What you have to do — Return every line from the records below that has the word "uniaxially".

The input —
Computed values

When Ti3B4 [Immm] is calculated with r2SCAN, the phonon energy below which half of the resistivity at 77 K lies is 34 meV.
We ran r2SCAN on magnesium hexafluorotitanate [R-3, No. 148] and found that its highest phonon frequency is 734 cm-1, its highest longitudinal phonon frequency at gamma is 734 cm-1, its mean phonon frequency is 317 cm-1, its Debye temperature of the mean phonon frequency is 608 K, its widest phonon gap is 62 cm-1 and its zero point energy is 58.9 meV/atom.
When calcium zirconium phosphate [R-3, No. 148] is calculated with r2SCAN, the mean on site force constant (Ca) is 86 N/m, the mean on site force constant (Zr) is 407 N/m, the mean on site force constant (P) is 1019 N/m and the mean on site force constant (O) is 351 N/m.
When positive charge carriers (holes) in Ag3GeF7 [Cm, No. 8] is calculated with r²SCAN + SOC (remark: The undoped crystal's own electrons and holes change the coefficient by 10 μV/K or more up to 10¹⁹ per cm³ at 900 K, and the second set's often at heavier doping and lower temperature too. Those values hang on the gap, and on giving electrons and holes the same relaxation time. r2SCAN usually makes a gap too narrow. HSE06 gives these bands a gap of 2.51 eV; The holes are so heavy that they may hop rather than move in bands, which the calculation assumes), the Seebeck coefficient at 900 K (doping 1e+18 per cm³) is 176 μV/K, the Seebeck coefficient at 900 K (doping 1e+19 per cm³) is 604 μV/K, the Seebeck coefficient at 900 K (doping 1e+20 per cm³) is 416 μV/K and the Seebeck coefficient at 900 K (doping 1e+21 per cm³) is 214 μV/K.
We ran r2SCAN on scheelite-type strontium chromate (calculated at 600 K) and found that its lattice thermal conductivity (a) is 1.7 W/(m K), its lattice thermal conductivity (b) is 1.7 W/(m K) and its lattice thermal conductivity (c) is 1.3 W/(m K).
When scandium(III) chloride [R-3, No. 148] (calculated at 300 K) is calculated with r²SCAN+rVV10, the median free path (heat carriers) is 17 nm, the median speed (heat carriers) is 2.2 km/s and the median lifetime (heat carriers) is 6.7 ps.
We ran HSE06 + SOC on holes in α-LiAlO2 [R-3m] and found that its highest power factor over relaxation time (300 K) is 28 ×10¹⁰ W/(m K² s), its highest power factor over relaxation time (600 K) is 62 ×10¹⁰ W/(m K² s) and its highest power factor over relaxation time (900 K) is 90 ×10¹⁰ W/(m K² s).
We ran r2SCAN on La6TeO12 [R-3, No. 148] and found that its rms displacement at 298 K (La, c) is 0.069 Å, its rms displacement at 298 K (La, perpendicular to c) is 0.071 Å, its rms displacement at 298 K (Te, c) is 0.057 Å, its rms displacement at 298 K (Te, perpendicular to c) is 0.059 Å, its rms displacement at 298 K (O, c) is 0.086 Å and its rms displacement at 298 K (O, perpendicular to c) is 0.088 Å.
We ran r2SCAN on Y3RhO6 [R-3] (at 300 K) and found that its median free path (heat carriers) is 90 nm, its median speed (heat carriers) is 3.1 km/s and its median lifetime (heat carriers) is 27 ps.
When Ca4GeSe5 [I4, No. 79] is calculated with r²SCAN+rVV10 and r²SCAN, the largest longitudinal e is 0.48 C/m², the largest longitudinal d is 8.2 pC/N, the largest shear d is 19.4 pC/N, the size of hydrostatic d is 3.9 pC/N, the largest longitudinal g is 38.6 mV m/N and the largest thickness coupling k2 is 1.3 %.
We ran r²SCAN+U on CaCoF6 [R-3, No. 148] (calculated at 300 K) and found that its median free path (heat carriers) is 10 nm, its median speed (heat carriers) is 3.1 km/s and its median lifetime (heat carriers) is 3.5 ps.
When alpha-triphosphorus pentanitride [C2/c, No. 15] is calculated with r2SCAN, the rms displacement at 298 K (P, a) is 0.054 Å, the rms displacement at 298 K (P, b) is 0.061 Å, the rms displacement at 298 K (P, c) is 0.054 Å, the rms displacement at 298 K (N, a) is 0.083 Å, the rms displacement at 298 K (N, b) is 0.095 Å and the rms displacement at 298 K (N, c) is 0.088 Å.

Calculated properties

Ir2PtNi (space group I-4m2), -0.75% biaxial strain in the (001) plane by PET-OMat-S (machine-learned potential) → volume 13.8 Å³ per atom
Be2CdHgTe4 (space group I-4) by PBEsol → volume 27.4 Å³ per atom
RuNi4 (space group R-3m) by r2SCAN → volume 11.3 Å³ per atom
Mg₃Te₂Cl₂ (space group I2₁3) by r2SCAN → volume 25.4 Å³ per atom
AlBN₂ (space group Cm), biaxially strained by -0.5% in the (010) plane by rev-vdW-DF2 → volume 8.7 Å³ per atom
Mo₂P₃ (molybdenum phosphide) (space group P-6m2), biaxially strained by +2.25% in the (0001) plane by HSE06 → volume 15.7 Å³ per atom
La₃MnSb (lanthanum manganese antimonide) (space group P4mm) by HISS → volume 28.7 Å³ per atom
intermetallic VNb₂ (space group P-3m1) by PBEsol → volume 16.1 Å³ per atom
intermetallic Ta₄Mo₃ (space group R-3m) by MACE-MPA-0 (machine-learned potential) → volume 16.9 Å³ per atom
Pt3CuAl2 (space group P3m1), +1.2% biaxial strain in the (0001) plane by WC → volume 14.8 Å³ per atom
ZnAgVO₄ (zinc silver vanadium oxide) (space group I-4) by PET-OMat-S (machine-learned potential) → volume 15.9 Å³ per atom
CsRbCa2AsSb (space group P4mm) by LDA → volume 36.3 Å³ per atom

mBEEF gives AlIn2BSb4 [#38] a volume of 28.8 A^3/atom.
HSEsol predicts that CuNO3 [R-3c] has a wavenumber of the lowest-lying optical phonon at the Brillouin zone centre (negative if imaginary) of 82.63 1/cm.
clean Ru(0001), intact adsorbed tricarbonyl(1,3-cyclohexadiene)ruthenium, surface coverage 0.99 nm⁻² | r2SCAN on r2SCAN+rVV10 geometries (remark: at best metastable, as a reacted form is lower) | work function with the adsorbate 4.17 eV
clean Cu(111), intact adsorbed BuOH, surface coverage 1.14 nm⁻² | r2SCAN on r2SCAN+rVV10 geometries | work function with the adsorbate 3.85 eV
Mo(110)-(2×1) with 0.5 ML of O in threefold hollow sites, intact adsorbed imidazole, surface coverage 0.89 nm⁻² | r2SCAN on r2SCAN+rVV10 geometries (remark: at best metastable, as a reacted form is lower) | work function with the adsorbate 3.45 eV
(111)-oriented TiN with O on every N site of the next growth layer and H attached to one of every three such O atoms, reacted NH2 (turned into NH3 (with H from the slab, with no bond to the surface)), surface coverage 1.08 nm⁻² | r2SCAN on r2SCAN+rVV10 geometries (remark: an idealized termination; other products may be lower) | work function with the adsorbate 3.24 eV
NiAl(110) (clean surface), intact adsorbed O3, surface coverage 1.08 nm⁻² | r2SCAN on r2SCAN+rVV10 geometries (remark: at best metastable, as a reacted form is lower) | work function with the adsorbate 5.09 eV
bare C54-TiSi2(001), intact adsorbed SiH2Cl2, coverage 0.64 per nm² | r2SCAN on r2SCAN+rVV10 geometries (remark: the thin slab distorts; the surface is metastable, as it has a lower form; at best metastable, as a reacted form is lower) | work function with the adsorbate 4.53 eV
bare Rh(111), intact adsorbed benzene, coverage 1.01 per nm² | r2SCAN on r2SCAN+rVV10 geometries | work function with the adsorbate 4.13 eV
bare Ir(111), intact adsorbed BCl3, coverage 0.98 per nm² | r2SCAN on r2SCAN+rVV10 geometries (remark: at best metastable, as a reacted form is lower) | work function with the adsorbate 5.61 eV
RuAl(110) (clean surface), reacted SF6 (split into F3S (on Ru), 2 × F (on Al and Ru) and F (on Al)), surface coverage 1.00 nm⁻² | r2SCAN on r2SCAN+rVV10 geometries (remark: other products may be lower) | work function with the adsorbate 5.27 eV
bare NiSi(010), in the setting Pnma, whose b is the shortest axis, intact adsorbed EtCOOH, coverage 0.89 per nm² | r2SCAN on r2SCAN+rVV10 geometries (remark: the thin slab distorts; the surface is metastable, as it has a lower form; at best metastable, as a reacted form is lower; a bond of the surface opens) | work function with the adsorbate 4.53 eV
pristine CoSi2(111) terminated by a complete Si–Co–Si triple layer, intact adsorbed SiMe3(OMe), surface coverage 0.91 nm⁻² | r2SCAN on r2SCAN+rVV10 geometries | work function with the adsorbate 3.84 eV
clean W(110), reacted NH2 (split into NH (on W) and H (on W)), surface coverage 0.88 nm⁻² | r2SCAN on r2SCAN+rVV10 geometries (remark: other products may be lower) | work function with the adsorbate 4.60 eV
clean, distorted cubic TaN(100) surface, intact adsorbed N2O, surface coverage 0.65 nm⁻² | r2SCAN on r2SCAN+rVV10 geometries (remark: the thin slab distorts; the surface is metastable, as it has a lower form; at best metastable, as a reacted form is lower) | work function with the adsorbate 3.95 eV
clean Co(0001), reacted Si2H6 (split into H4Si2 (on Co) and 2 × H (on Co)), surface coverage 1.19 nm⁻² | r2SCAN on r2SCAN+rVV10 geometries (remark: other products may be lower) | work function with the adsorbate 4.56 eV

When a two-dimensional crystal of PdPtTe$_{3}$Se is calculated with HISS+SOC (remark: doubtful), the work function φ is 5.35 eV.
When a slab cut parallel to the (11$\bar{2}$0) plane of PbAgLa (t ≈ 7 Å, outermost Ag atoms replaced with Au) is calculated with r²SCAN, the work function φ is 3.72 eV.
When an Al$_{2}$CoSi$_{2}$(010) slab (space group C2/m, #12) (3.7 Å thick film) is calculated with LDA, the work function φ is 4.76 eV.
We ran r2SCAN+D3(BJ)-ATM on a Cu$_{4}$Y(001) slab (space group I4/mmm, #139) (4.4 Å thick film) and found that its work function φ is 3.25 eV.
When a Heusler AlCo$_{2}$Ta(110) slab (6.2 Å thick film) is calculated with PBEsol, the work function φ is 4.60 eV.
When a Rh$_{2}$SrSiAs(100) slab (space group I4mm, #107) (6.2 Å thick film) is calculated with HSE06, the work function φ is 3.87 eV.
When the (0001) surface of MnNi3 (space group P63/mmc) (6.1 Å film) is calculated with r²SCAN, the work function φ is 4.60 eV.
When the (110) surface of In8Sn3 (space group C2/m) (13.0 Å film) is calculated with HSE06, the work function φ is 3.93 eV.
When the (11-20) surface of Cu3Al (space group P3m1) (4.0 Å film) is calculated with HISS, the work function φ is 4.58 eV.
We ran PBEsol on an IrFe$_{2}$(001) slab (space group Cmcm, #63) (10.1 Å thick film) (remark: not the ground state; doubtful) and found that its work function φ is 5.13 eV.
We ran optB88-vdW on a RuPdSrGe$_{2}$(100) slab (space group I$\bar{4}$m2, #119) (6.3 Å thick film) and found that its work function φ is 3.92 eV.
When a Zr$_{3}$Hf$_{2}$ScN$_{6}$(010) slab (space group C2/m, #12) (9.6 Å thick film) is calculated with HISS, the work function φ is 2.66 eV.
In$_3$Mg$_5$K$_2$ (I4/mmm, no. 139)
functional: isotropic Eliashberg theory in r2SCAN
superconducting transition temperature from isotropic Eliashberg theory: 0.0 K

Ru$_2$NdB$_2$ (Fddd, no. 70), spin-orbit: if heavy
functional: isotropic Eliashberg theory in r2SCAN
superconducting transition temperature from isotropic Eliashberg theory: 1.0 K

HgY$_3$S (Pnma, no. 62)
functional: isotropic Eliashberg theory in r2SCAN
superconducting transition temperature from isotropic Eliashberg theory: 0.0 K

Er3AlC3 (Pmma)
functional: isotropic Eliashberg theory in r2SCAN
superconducting transition temperature from isotropic Eliashberg theory: 0.0 K

TiSc$_2$N$_3$ (I4/mmm, no. 139)
functional: isotropic Eliashberg theory in PBEsol
superconducting transition temperature from isotropic Eliashberg theory: 0.6 K

CuSr$_2$GeSi$_2$ (Pmm2, no. 25), spin-orbit: if heavy
functional: isotropic Eliashberg theory in r2SCAN
superconducting transition temperature from isotropic Eliashberg theory: 0.1 K

La$_2$SeCl$_2$ (R$\bar{3}$m, no. 166)
functional: isotropic Eliashberg theory in r2SCAN
superconducting transition temperature from isotropic Eliashberg theory: 0.7 K

Ag$_4$BaGe$_2$ (R$\bar{3}$m, no. 166), spin-orbit: if heavy
functional: isotropic Eliashberg theory in r2SCAN
superconducting transition temperature from isotropic Eliashberg theory: 1.7 K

Calculations on As1 In4 P1 Sb2 [R3m] with PET-OMat-S (machine-learned potential) yield a volume of 32.2 Å³ per atom.

Calculations on LiCAF (LiCaAlF6) [P-31m] with vdW-DF yield a volume of 12.8 Å³ per atom. In the lab, LiCaAlF6 (P-31c) shows a volume of 11.63 Å³/atom (diffraction).

Calculations on Ge1 O6 Si1 Ti1 [P2] ([010] axis strained uniaxially by -2%) with rigid-ion Morse (force field) yield a volume of 16.6 Å³ per atom.

With PBEsol+D3(BJ), we obtain for ordered In0.75Ga0.25N [P3m1] (ε_biax = +1.5% in the (0001) plane) a volume of 14.5 Å³ per atom.

With LDA+U, we obtain for O2 Si1 Ti2 [I-4m2] a volume of 15.2 Å³ per atom.

With r2SCAN, we obtain for Al2 Mg1 [Cmcm] a volume of 17.8 Å³ per atom.

With PET-MAD-S 1.6 (machine-learned potential), we obtain for Mo5B2Si [I4/mcm] (at 5 GPa) a volume of 12.4 Å³ per atom. In experiments on Mo5B2Si (I4/mcm) at ambient pressure, the volume is 12.46 Å³/atom (diffraction).

Calculations on Co1 Si1 V1 [F-43m] (ε_biax = +3% in the (001) plane) with r2SCAN yield a volume of 13.5 Å³ per atom. Measurements on unstrained Co1 Si1 V1 (Pnma) find a volume of 12.23 Å³/atom (293 K, diffraction).

Calculations on zinc-blende silver bromide with PET-MAD-S 1.6 (machine-learned potential) yield a volume of 30.5 Å³ per atom. Experimentally, AgBr (Fm-3m) has a volume of 24.07 Å³/atom (diffraction).

With PBE, we obtain for B1 sodium fluoride ([110] axis strained uniaxially by +2%) a volume of 13.1 Å³ per atom. In the lab, unstrained NaF (Fm-3m) shows a volume of 12.49 Å³/atom (341 K, diffraction).

With PET-OMat-S (machine-learned potential), we obtain for Cu1 Pt1 [C2/m] (R-3m-ordered) a volume of 13.9 Å³ per atom.

With PBE, we obtain for Ge2SiN4 [I-42d] a volume of 11.1 Å³ per atom.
First-principles data

formula, symmetry, case, functional, remark, absolute Seebeck coefficient S(T = 900 K) at doping level N = 1e+18 cm⁻³ [μV K⁻¹], absolute Seebeck coefficient S(T = 900 K) at doping level N = 1e+19 cm⁻³ [μV K⁻¹], absolute Seebeck coefficient S(T = 900 K) at doping level N = 1e+20 cm⁻³ [μV K⁻¹], absolute Seebeck coefficient S(T = 900 K) at doping level N = 1e+21 cm⁻³ [μV K⁻¹]
La2W2O9, #2, holes, HSE06+SOC, -, 760, 561, 363, 167
BaCd2Ge2, #139, holes, r2SCAN+SOC, "The undoped crystal's own electrons and holes change the coefficient by 10 μV/K or more up to 10²¹ per cm³ at 300 K, up to 10²¹ at 600 K and up to 10²¹ at 900 K, and the second set's often at heavier doping and lower temperature too. Those values, of which some even have their sign reversed, hang on the overlap, and on giving electrons and holes the same relaxation time. r2SCAN can close a real gap", -7, -7, -5, 8
Cu2ZrTe2Se, C2/m, holes, HSE06+SOC, -, 194, 334, 181, 76
CuNbN2, #166, holes, HSE06+SOC, -, 643, 460, 292, 182
AgZn2AlTe4, I-42m, holes, r2SCAN+SOC, -, 633, 436, 247, 101
HfP2O6F2, #164, mobile electrons, r2SCAN+SOC, -, -684, -486, -289, -106
TiSnO4, I41md, holes, HSE06+SOC, -, 707, 509, 313, 139
CsSnSe3, #2, mobile electrons, HSE06+SOC, -, -629, -431, -243, -95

DFT results

LaPd2Al2 in P4/nmm by r2SCAN meta-GGA → crystallographic density D_x 6.83 g/cm³, energy above the lowest-energy combination of other phases 0 meV per atom, cohesive energy E_c 4.75 eV atom⁻¹, density of states at the Fermi level 0.71 per eV per atom
Y4AuHg3 in P4/mmm by r2SCAN meta-GGA → crystallographic density D_x 9.66 g/cm³, energy above the lowest-energy combination of other phases 12 meV per atom, cohesive energy E_c 3.33 eV atom⁻¹, density of states at the Fermi level 0.63 per eV per atom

Answer to this task —
Calculations on Ge1 O6 Si1 Ti1 [P2] ([010] axis strained uniaxially by -2%) with rigid-ion Morse (force field) yield a volume of 16.6 Å³ per atom.
With PBE, we obtain for B1 sodium fluoride ([110] axis strained uniaxially by +2%) a volume of 13.1 Å³ per atom. In the lab, unstrained NaF (Fm-3m) shows a volume of 12.49 Å³/atom (341 K, diffraction).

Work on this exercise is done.